At any given time there are about a dozen graduate students doing experimental Ph.D. thesis research on the MST reversed-field pinch plasma-confinement device at the University of Wisconsin-Madison and related theoretical studies. Most of these students are enrolled full-time in the Department of Physics and are supported with research assistantships or fellowships.
If you are a bright undergraduate student majoring in physics or some closely related field and you have an interest in pursuing a graduate-level degree in experimental plasma physics, the University of Wisconsin has much to offer. In addition to the plasma research in the Department of Physics, there are major programs in the Department of Nuclear Engineering and Engineering Physics and in the Department of Electrical and Computer Engineering. Physics students can do their research in connection with any of the programs on campus, and engineering graduate students often work on the MST device.
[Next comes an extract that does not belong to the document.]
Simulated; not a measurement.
{"formula": "Cm4Po3S4", "space_group": "C2/m", "property": "band gap", "method": {"name": "HSE06, without phonons or spin–orbit coupling", "program": "dft", "known_error": "We have no test on such magnets, and in our tests on four magnetic dioxides of actinides HSE06 missed the measured gap by 0.3 eV on average."}, "notes": ["Spin–orbit coupling, which is left out, may narrow this gap.", "In our tests on 27 insulators with polonium, it took 0.7 eV off the gap in the median, and up to 1.5.", "HSE06 with spin–orbit coupling isn't set up here for magnets.", "Coordinates of k are in the reciprocal axes of the conventional cell.", "The remaining notes are on the crystal's structure and ground state.", "Nearly all the compounds of Cm and Po from which the hull is built are copies of like elements' compounds, so a missing competing phase is likelier than usual.", "The ground state's two gaps alone don't show whether spin–orbit coupling has inverted the bands.", "r²SCAN+rVV10 can choose the wrong magnetic order, or give one to a crystal that really has none."], "structure": {"cell": {"a": 6.842, "b": 14.326, "c": 6.819, "beta": 101.48}, "sites": [["Cm", "8j", 0.2375, 0.3391, 0.7437], ["Po", "2a", 0, 0, 0], ["Po", "4i", 0.3587, 0, 0.6431], ["S", "4g", 0, 0.2768, 0], ["S", "4h", 0, 0.2149, 0.5]], "relaxed_in": "r²SCAN+rVV10", "starting_structure": "a guess, made by putting other elements into another crystal's structure, with its cell estimated from like compounds, by learned potentials and a fit to DFT's volumes"}, "values": {"band_gap_eV": 1.7, "gap_type": "direct", "valence_top_at": "zone-boundary point k = (0, 0, 0.5)", "conduction_bottom_at": "zone-boundary point k = (0, 0, 0.5)", "least_direct_gap_eV": 1.7, "band_gap_with_spin_orbit_eV": null}, "ground_state": {"method": "r²SCAN+rVV10", "program": "dft", "energy_above_hull_meV_per_atom": 3, "band_gap_eV": 1.4, "band_gap_with_spin_orbit_eV": 1.12, "magnetic_order": "antiferromagnetic"}, "run_times": {"this_property": ["HSE06 single point with band energies (11 atoms, 3×3×3 k-mesh, bands at 10 k-points, spin-polarised): 8.1 min on 16 vCPUs (Intel Xeon).", "PBEsol+U single point (11 atoms, 12 k-points, spin-polarised): 24 s on 4 vCPUs (Intel Xeon).", "HSE06 single point (11 atoms, 3×3×3 k-mesh, spin-polarised): 3.4 min on 16 vCPUs (Intel Xeon).", "Together these used 3.1 vCPU-hours."]}}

We recommend that students who want to do thesis research on the MST device apply for admission to the Graduate School in the Department of Physics and request a teaching assistantship or fellowship for the first year. You may also wish to apply for any other fellowships for which you are qualified. Beginning graduate students are usually considered for research assistantships only if you have had significant prior experience in fusion-related plasma physics. During the first year, you would be expected to pass the qualifying examination, after which you would probably be offered a summer laboratory job to allow you to observe the research and to assess mutual compatibility. Most students start their research at the beginning of their second year in residence. Master's degrees are available, but nearly all graduate students working on MST are in the Ph.D. program.